Lest you wonder why I don’t worry about my book sales:
There’s a decided lack of plot in the above synopsis, and it’s not because I want to withhold spoilers. Truth is, there really isn’t a plot in Twilight. Nearly 400 out of 500 pages are devoted to Bella and Edward cuddling, professing their undying love for each other, and generally staring at each other dewey-eyed. In other words, oodles and oodles of this:
“His angel’s face was only a few inches from mine. I might have — should have — flinched away from his uexpected closeness, but I was unable to move. His golden eyes mesmerized me.”What are you afraid of, then?” he whispered intently.But I couldn’t answer. As I had just that once before, I smelled his cool breath in my face. Sweet, delicious, the scent made my mouth water. It was unlike anything else. Instinctively, unthinkingly, I leaned closer, inhaling.”
Sweet smelling…breath? Is this for real? I bet he craps rainbows, too. Just sayin’.
Seriously people, this is it. Between scenes of Bella playing Susie Homemaker to her father and wondering at her inexplicable popularity, this is Twilight.
Given the rather exotic nature of Summa Elvetica I suspect no one will ever doubt my professed lack of ambition to make the NYT bestseller’s list again. The truth is, if I wanted to maximize my pursuit of the consumer entertainment dollar, I’d much prefer to build an x-rated empire and develop games like Strip Club Tycoon and Rape 3D than write this sort of banal and brainless schlock.

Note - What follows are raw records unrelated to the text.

# Estimates from a network trained on simulations for materials that may not exist (not first-principles results)

Calculations on TlCrMoF6 (space group C2/c) with ML-HSE06 hybrid DFT yield an estimated E_g of 3.3 eV.

With ML-r2SCAN+rVV10 with HSE06 band edges, we obtain for the cubic barium fluoride (111)/cubic gallium arsenide (111)B interface a VBM of BaF2 relative to GaAs of -5.1 eV.

Calculations on amorphous 38.9Nb2O5–34.7BaO–26.4HfO2 (mol%) with ML-r2SCAN with HSE06's shift (remark: a learned potential made the glass; this method failed a lab check) yield an estimated Tauc-plot optical bandgap of 4.5 eV.

Calculations on TiSbMoO6 (space group No. 2) with ML-r2SCAN meta-GGA yield a high-frequency dielectric constant of 7.0.

Calculations on cubic potassium oxide (111) on a cubic cadmium selenide (110) substrate with ML-r2SCAN+rVV10 (remark: this method failed a lab check) yield an ideal work of separation of 0.3 J/m^2.

With ML-r2SCAN+rVV10, we obtain for monolayer ZrSe2 on Cu3Au(111) an unrelaxed separation energy per unit area of 0.9 J/m^2.

With ML-r2SCAN meta-GGA, we obtain for a-Si0.48Sc0.3Sr0.22O1.145N0.323 (remark: a learned potential made the glass) a ΔE_f of -2.8 eV atom⁻¹.

With ML-r2SCAN+rVV10 with HSE06 band edges, we obtain for platinum(001) on a titanium dioxide (110) (rutile structure) substrate a barrier height Φ_Bn of 0.7 eV.

With ML-r2SCAN+rVV10 with HSE06 band edges, we obtain for cubic zirconium dodecaboride (110) on top of wolframite indium niobate (110) (remark: this method failed a lab check) a barrier height Φ_Bn of 0.9 eV.

With ML-r2SCAN meta-GGA, we obtain for the H_Cl–Cl_H double antisite in C4H13Cl2N5O2 (space group No. 15) (charge: 0) an antisite pair formation energy (nearby sites) of 2.1 eV.

Calculations on Sc4Pd2CuZn (space group Cmc21) with ML-r2SCAN meta-GGA yield a Drude plasma frequency of 3.6 eV.

Calculations on the (0001) surface of Ca3Ta2N4 (space group P-3m1) with ML-r2SCAN meta-GGA yield a surface energy σ of 0.7 J/m^2.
Estimates, from a fitted model

Columns: ML-estimated bulk modulus [gigapascals]; ML-estimated coefficient of linear thermal expansion [ppm/K]
Au<sub>0.5</sub>Pd<sub>0.5</sub>Te<sub>2</sub> = 52 12.9
NaSb<sub>12</sub>Ru<sub>4</sub> = 99 11.7
P4/nmm Li2MnSiO5 = 104 11.8
P6<sub>3</sub>/mmc Ti<sub>2</sub>TeC = 145 10.6
Mn2Br2O7 = 28.4 25.0
FeMg<sub>5</sub>O<sub>6</sub> = 163 11.0
tetragonal calcium cobalt iron arsenide (CaCoFeAs2) (I4/mmm) = 59 16.1
GeH<sub>2</sub> = 10.3 25.0
NiO<sub>7</sub>Si<sub>2</sub>Sr<sub>2</sub> = 105 10.3
Ta<sub>3</sub>Sb<sub>7</sub> = 110 9.0
PbAs2Er4 = 75 11.5
Sr0.997Al1.998Cr0.002Zn0.003O4 = 93 7.9
SnNb<sub>3</sub>Gd<sub>3</sub>O<sub>13</sub> = 150 7.9
TeGa<sub>0.01</sub>Ge<sub>0.99</sub> = 36.5 15.0
SnBaAs<sub>2</sub> = 42.5 10.7
Tl<sub>2</sub>Te<sub>5</sub> = 20.2 21.1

## GaInTe2 (R3m), (11-20) surface
ML-r²SCAN results
surface energy σ: 0.45 J m⁻²

## Zr₁₉.₆Si₈.₆La₆.₂O₆₅.₆ glass
ML-r2SCAN+rVV10 results
remark: a learned potential made the glass
formation energy: -3.52 eV/atom

## film of Hf(101̄1) on CaGa₂As₂(101̄4)
ML-r2SCAN+rVV10 with HSE06 band edges results
remark: this method failed a lab check
electron injection barrier: 0.62 eV

## amorphous Bi54Sn34Hf12 oxide
ML-r2SCAN+rVV10 results
remark: a learned potential made the glass
Young's modulus E: 72 GPa

## CaF₂(110)/GdScO₃(001)
ML-r2SCAN+rVV10 with HSE06 band edges results
remark: 4f levels left out
valence band offset ΔEv (positive if lower in GdScO₃): -3.75 eV

## La2Mo2O9 (P-1), La migration by the vacancy mechanism, charge: 3, path: the easiest
ML-HSE06 on a learned potential's paths results
diffusion barrier: 2.28 eV

## Si0.4375Ge0.5625/Si0.875Ge0.125 on Si0.34375Ge0.65625(001)
ML-HSE06 with spin–orbit coupling results
remark: this method failed a lab check
valence band offset ΔEv (positive if lower in Si₀.₈₇₅Ge₀.₁₂₅): 0.22 eV

## barium tantalum arsenide Ba₂TaAs₃ (I4̄)
ML-HSE06 with spin–orbit coupling results
electron band mass: 0.59 m0

## niobium cobalt germanide Nb₉Co₄Ge (I4/mcm)
ML-r2SCAN, quasi-harmonic to first order results
mean linear thermal expansion coefficient at 300 K from r2SCAN: 7.4 ppm/°C

## Y4RuZn3 (Pmmm)
ML-r²SCAN results
free-carrier plasma frequency: 3.83 eV

## thallium strontium uranium oxide Tl₄SrU₃O₁₂ (Im3̄m), (110) slab
ML-r²SCAN results
ionization potential (IP): 5.48 eV

## GaAs₁₋ₓPₓ (x = 0.3125)–InAs₁₋ₓSbₓ (x = 0.1875) heterointerface, coherently strained to (001)-oriented Ge
ML-HSE06 with spin–orbit coupling results
remark: this method failed a lab check
conduction band offset ΔEc (positive if lower in GaAs₀.₆₈₇₅P₀.₃₁₂₅): -0.67 eV

## GaNiSn₂Pt₂ intermetallic (R3), (21̄1̄3) slab
ML-r²SCAN results
surface energy σ: 1.05 J m⁻²

## Ti₄SiN₃ (P3̄m1)
ML-r²SCAN results
compression modulus: 232 GPa

## potassium praseodymium cadmium selenide KPrCdSe₃ (Cmcm), neutral Se vacancy, Se-rich chemical potentials
ML-r2SCAN+rVV10 results
ΔEf: 2.70 eV

## Fe(110) coating on scheelite-type BaWO₄(001)
ML-r2SCAN+rVV10 with HSE06 band edges results
electron injection barrier: 1.76 eV

## zirconium nickel boride Zr₂Ni₂₁B₆ (Fm3̄m)
ML-r²SCAN results
electron-phonon resistivity at 300 K: 26.0 μΩ cm

## V₂La₆Cu intermetallic (Fmmm)
ML-r²SCAN results
free-carrier plasma frequency: 2.40 eV

## ordered Mg₀.₅Cd₀.₅Te₀.₂₅Se₀.₇₅(021) (Cm)
ML-r2SCAN+rVV10 results
ionization potential (IP): 6.02 eV

## P-31m PbSb2O6(11-20) on P63/mmc WSe2(0001), fit 2
ML-r2SCAN+rVV10 with HSE06 band edges results
valence band offset ΔEv (positive if lower in WSe₂): -2.13 eV

## La₂N₃H₃ (C2/m)
ML-r²SCAN results
remark: without LO-TO splitting
highest Γ-point phonon frequency: 3521 cm-1

## hafnium selenide Hf₃Se (Cmcm)
ML-r2SCAN+rVV10 results
compression modulus: 129 GPa

## germanium-arsenic-antimony-tellurium-selenium glass (6 at.% Ge, 32 at.% As, 8 at.% Sb, 13 at.% Te and 41 at.% Se)
ML-HSE results
remark: a learned potential made the glass
estimated Eg excluding tail states: 1.88 eV

## NiAl(110) coating on rutile-type OsO₂(101)
ML-r2SCAN+rVV10 results
remark: this method failed a lab check
work of separation (WoS): 2.56 J m⁻²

Compound; Symmetry; Theory; Remark; Result
MnGe6Se8; I4/m, No. 87; ML-HSE06; -; estimated E_g 0.57 eV
Hf2Ga3/Ge(110) Schottky contact; -; ML-r²SCAN; -; interface energy E_int 0.79 J/m^2
Au3Hf gate on amorphous HfO2, with 4.5 O/nm² at the interface; -; ML-r²SCAN; a learned potential made the glass; unrelaxed work of separation 4.23 J/m^2
crystalline Au3NbN4 gate on amorphous HfO2; -; ML-r²SCAN; "a learned potential made the glass; this method failed a lab check"; effective gate work function φ_m,eff 4.44 eV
| Compound | Space group | Method | Splitting of the top two valence bands [eV] |
|---|---|---|---|
| Tl2Mg3Se6 | R3, no. 146 | ML-r²SCAN+rVV10 | 0.013 |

{"formula": "Sn₂Ge₂Se₄S", "sg": "Cmmm", "xc": "ML-DFT-r2SCAN", "CIELAB lightness": 77.5}
{"formula": "Sc₃Mg₄Ge₄", "sg": "Immm", "xc": "ML-DFT-r2SCAN", "CIELAB lightness": 75.7}
{"formula": "InPt₃Au", "sg": "Pnma", "xc": "ML-DFT-r2SCAN", "CIELAB lightness": 82.4}
{"formula": "CaCoC", "sg": "P2₁/c", "xc": "ML-DFT-r2SCAN", "CIELAB lightness": 73.3}
{"formula": "Hf4Ni5As2P2", "sg": "P-31m", "xc": "ML-DFT-r2SCAN", "CIELAB lightness": 72.7}
{"formula": "La₅Ir₂Au₂", "sg": "Cmce", "xc": "ML-DFT-r2SCAN", "CIELAB lightness": 76.8}
{"formula": "Ag₅Au₃Si₂", "sg": "Imma", "xc": "ML-DFT-r2SCAN", "CIELAB lightness": 84.8}
{"formula": "LaAgSn₂", "sg": "P4/mmm", "xc": "ML-DFT-r2SCAN", "CIELAB lightness": 84.1}
{"formula": "SrAuZnAl2", "sg": "P4/nmm", "xc": "ML-DFT-r2SCAN", "CIELAB lightness": 82.9}
{"formula": "Ge₅As₄Se", "sg": "C2/m", "xc": "ML-DFT-r2SCAN", "CIELAB lightness": 83.0}
{"formula": "KHfTa₂N₄", "sg": "P3̄m1", "xc": "ML-DFT-r2SCAN", "CIELAB lightness": 68.5}
{"formula": "Ca₈Au₂Sn", "sg": "C2/m", "xc": "ML-DFT-r2SCAN", "CIELAB lightness": 79.6}
{"formula": "VW₂", "sg": "Fmmm", "xc": "ML-DFT-r2SCAN", "CIELAB lightness": 79.3}
{"formula": "Y₃CSe₂", "sg": "C2/m", "xc": "ML-DFT-r2SCAN", "CIELAB lightness": 57.6}
{"formula": "Eu₆CoGe₂Pt₆", "sg": "P3̄", "xc": "ML-DFT-r2SCAN", "CIELAB lightness": 74.9}
{"formula": "Ca₂ScAlNi₄Ir₈", "sg": "Amm2", "xc": "ML-DFT-r2SCAN", "CIELAB lightness": 83.5}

Learned estimates of DFT results for known or invented materials.

We ran ML-r2SCAN on amorphous silicon-tellurium-sulfur (41 at.% Si, 34 at.% Te and 25 at.% S) (remark: a learned potential made the glass) and found that its low-frequency dielectric constant is 8.
When amorphous gallium-arsenic-sulfur (17 at.% Ga, 30 at.% As and 53 at.% S) is calculated with ML-r2SCAN+D3 (remark: a learned potential made the glass), the formation energy is -0.3 eV per atom.
We ran ML-HSE06 with spin–orbit coupling on As2 S1 Se4 (No. 9) and found that its electron band mass is 0.9 m_e.
When Al<sub>2</sub>O<sub>3</sub> covered by RuTi, with 7 interfacial O atoms per nm² is calculated with ML-r2SCAN (remark: a learned potential made the glass; this method failed a lab check), the WF_eff is 4.5 eV.
When ZrO<sub>2</sub> covered by Nb<sub>3</sub>Bi is calculated with ML-r2SCAN (remark: a learned potential made the glass), the work of separation with slabs frozen at the interface geometry is 0.9 J m-2.
We ran ML-r2SCAN+rVV10 with HSE06 band edges on 4H SiC(11-20)/P6<sub>3</sub>/mmc BaAgSb(10-12) and found that its valence band offset ΔE<sub>v</sub> (positive if lower in the substrate) is -1.7 eV.
We ran an ML model of a dielectric-dependent hybrid with spin–orbit coupling on the KNbO<sub>3</sub>–Ba<sub>0.5</sub>Pb<sub>0.5</sub>TiO<sub>3</sub> heterointerface on a (001) K<sub>0.5</sub>Ag<sub>0.5</sub>NbO<sub>3</sub> substrate (remark: this method failed a lab check) and found that its conduction band offset ΔE<sub>c</sub> (positive if lower in the first layer) is 0.4 eV.
When an O vacancy defect (Vac<sub>O</sub>) in Gd2 O6 U1 (No. 71) is calculated with ML-HSE06 (remark: further charges may be stable), the charge-state transition level (0/1−) referenced to the VBM is 3.0 eV.
When a Rb vacancy defect (Vac<sub>Rb</sub>) in Ga1 O4 Rb2 (No. 1) (in the growth limit that most favours this defect) is calculated with ML-r2SCAN with HSE06 band edges (remark: further charges may be stable), the formation energy with the Fermi level at midgap is 0.6 eV.
We ran ML-r2SCAN on amorphous Si55Y45 oxynitride with 6% N (remark: a learned potential made the glass) and found that its estimated E<sub>gap</sub> (incl. tail states) is 4.2 eV.
We ran ML-r2SCAN+rVV10 on Br3 Cl5 In1 Nb3 Se1 (No. 2) and found that its electron band mass is 5 m_e.
We ran ML-r2SCAN on N1 O3 Sr2 Ta1 (No. 139) and found that its bulk modulus K is 149 GPa.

Output of a DFT surrogate for possibly hypothetical materials (not first-principles results).

| crystal | symmetry | theory | vibrational free energy (200 K) [meV/atom] |
|---|---|---|---|
| Ba2Ni2ZrSe5 (barium nickel zirconium selenide) | C2/m, No. 12 | ML-r2SCAN | -7.8 |
| PrNi5B2 (praseodymium nickel boride) | P2_1/c, No. 14 | ML-r2SCAN | 34.0 |
| CoBeV4O12 (cobalt beryllium vanadium oxide) | C2, No. 5 | ML-r2SCAN+U | 68.6 |
| Sr2ZnAsP | Pmmn, No. 59 | ML-r2SCAN+rVV10 | -0.6 |
| Ba3GaRhO6 (barium gallium rhodium oxide) | R-3c, No. 167 | ML-r2SCAN | 35.8 |
| In5Al3 intermetallic | I4/mcm, No. 140 | ML-r2SCAN+rVV10 | -17.9 |
| MgBi(BO3)2 | R-3, No. 148 | ML-r2SCAN | 84.0 |
| Rb2MgNp3O12 (rubidium magnesium neptunium oxide) | C2, No. 5 | ML-r2SCAN+U | 36.8 |
| BiCu2O2(VO4) | Pnma | ML-r2SCAN | 51.1 |
| Ca7PtSn16O32 | Pm | ML-r2SCAN+U | 45.1 |
| ZrVAgGe2Xe2F18 | P-1, No. 2 | ML-r2SCAN+rVV10 | 32.1 |
| EuCoSeS | P63mc | ML-r2SCAN | 2.4 |
| LiRuAsO4 | P-1, No. 2 | ML-r2SCAN+U | 63.3 |
| SrAu2P4 (strontium gold phosphide) | Fddd, No. 70 | ML-r2SCAN | 10.1 |
| Cu4HfTe4 | I-42m | ML-r2SCAN | -10.3 |
| Al3Si2P3 | R3m | ML-r2SCAN | 47.5 |
| Au3In intermetallic | Pm-3m, No. 221 | ML-r2SCAN | -37.0 |
| Sc4S5Se | C2/m, No. 12 | ML-r2SCAN+rVV10 | 23.1 |
| V3Te (vanadium telluride) | Pm-3n, No. 223 | ML-r2SCAN | 25.5 |
| Ag2CaGeSeS3 | Cm, No. 8 | ML-r2SCAN | -0.4 |
| Ca3Fe2O5Br2 | I4/mmm | ML-r2SCAN+U+rVV10 | 35.8 |
| PbMnSiO4 | Pnma, No. 62 | ML-r2SCAN+U | 55.2 |
| Cu2SnSiTe2S2 | C2, No. 5 | ML-r2SCAN | 2.6 |
| RaSr2Cu4PbF16 | I-4, No. 82 | ML-r2SCAN | 22.1 |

Speaking of porn and Twilight, I’m reminded of the writer who wondered what was going to happen when a generation of young men accustomed to acrobatic performances by silicone-enhanced actresses runs headlong into a generation of young women expecting the human equivalent of gentlemanly teetotalling vampires. My impression is that moment of two cultures colliding will be the perfect moment to introduce Robogirl.
And, of course, bid adieu to Homo Technicas.